Do Men And Women Have Different Definitions Of Cheating? This Study Says Yes
Ever feel like health news is too overwhelming, fast-paced, or hard to decipher? Us too. Here, we filter through the latest in integrative health, wellness trends, and nutrition advice, reporting on the most exciting and meaningful breakthroughs. We’ll tell you exactly what you need to know—and how it might help you become a healthier and happier human.
Whether or not you think cheating is a deal-breaker, a new study suggests that when it comes down to the very definition of cheating, men and women hold somewhat different viewpoints.

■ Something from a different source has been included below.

out the zone's centre, so states at a band's very edge aren't sampled; a negative barrier means that the Fermi level lies in the band, and its size is rough", "VASP supplied the band edges' small steps from the k-mesh to the true extrema, and the spin–orbit shift"], "caution": "Some of these results are doubtful; see the notes after them.", "electron_barrier_eV": 0.49, "hole_barrier_eV": 0.16, "hse06_band_gap_eV": 0.65, "interface_energy_J_per_m2": 1.41, "interface_energy_with_no_reservoir_J_per_m2": 1.65, "values_are": "means over the cells", "cells_without_a_result": 0, "barrier_standard_error_eV": 0.08, "barrier_standard_error_is": "from the 0.14 eV by which such a contact's cells usually scatter", "chemical_potentials_against_the_elements_eV": {"Ge": 0.0, "Ta": -0.44, "B": -0.88}, "cells": [{"contact_face": "(101)", "contact_strains_percent": [6.2, -1.9], "area_angstrom2": 45.6, "formula": "B15Ge48Ta32", "electron_barrier_eV": 0.47, "hole_barrier_eV": 0.19, "interface_energy_J_per_m2": 1.39, "rough_electron_barriers_at_the_semiconductors_upper_and_lower_faces_from_the_field_in_its_middle_eV": [0.63, 0.3], "k_mesh": [6, 4, 1], "largest_force_eV_per_angstrom": 0.042, "relaxation_settled": true, "thickest_mixed_layer_angstrom": 0.1, "contact_atoms": 47, "contact_atoms_over_3.6_angstrom_from_the_semiconductors": 29, "structure_from_the_learned_potential": {"lattice_angstrom": [[0.0, 5.676, 0.0], [-8.027, 0.0, 0.0], [0.727, 1.207, 38.236]], "species": ["Ta", "Ta", "B", "B", "Ta", "Ta", "B", "B", "Ta", "Ta", "Ta", "Ta", "Ge", "Ge", "Ge", "Ge", "Ge", "Ge", "Ge", "Ge", "Ge", "Ge", "Ge", "Ge", "Ge", "Ge", "Ge", "Ge", "Ge", "Ge", "Ge", "Ge", "Ge", "Ge", "Ge", "Ge", "Ge", "Ge", "Ge", "Ge", "Ge", "Ge", "Ge",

The study, conducted out of the Norwegian University of Science and Technology, surveyed 92 heterosexual couples to find out how they would feel in four hypothetical cheating situations. While the consensus across the board was that none of them loved the idea of being cheating on, there was one interesting difference between women and men: how they viewed emotional infidelity.
While women saw emotional cheating—such as flirting and dancing with someone else at a party—as a transgression that was hard to move past and assumed their partner wouldn't forgive them for it, men took a different view on this. Men tended to believe that the act only crossed over into infidelity if sex was involved. "Men understand that emotional infidelity is a problem," the study explains. "They just do not have insight into how great a problem their partner finds it to be."
In a society where data indicates that anywhere between 20 to 70 percent of people cheat on their partner at some point, you don't have to stick with any one definition. Just make sure you and your partner are on the same page.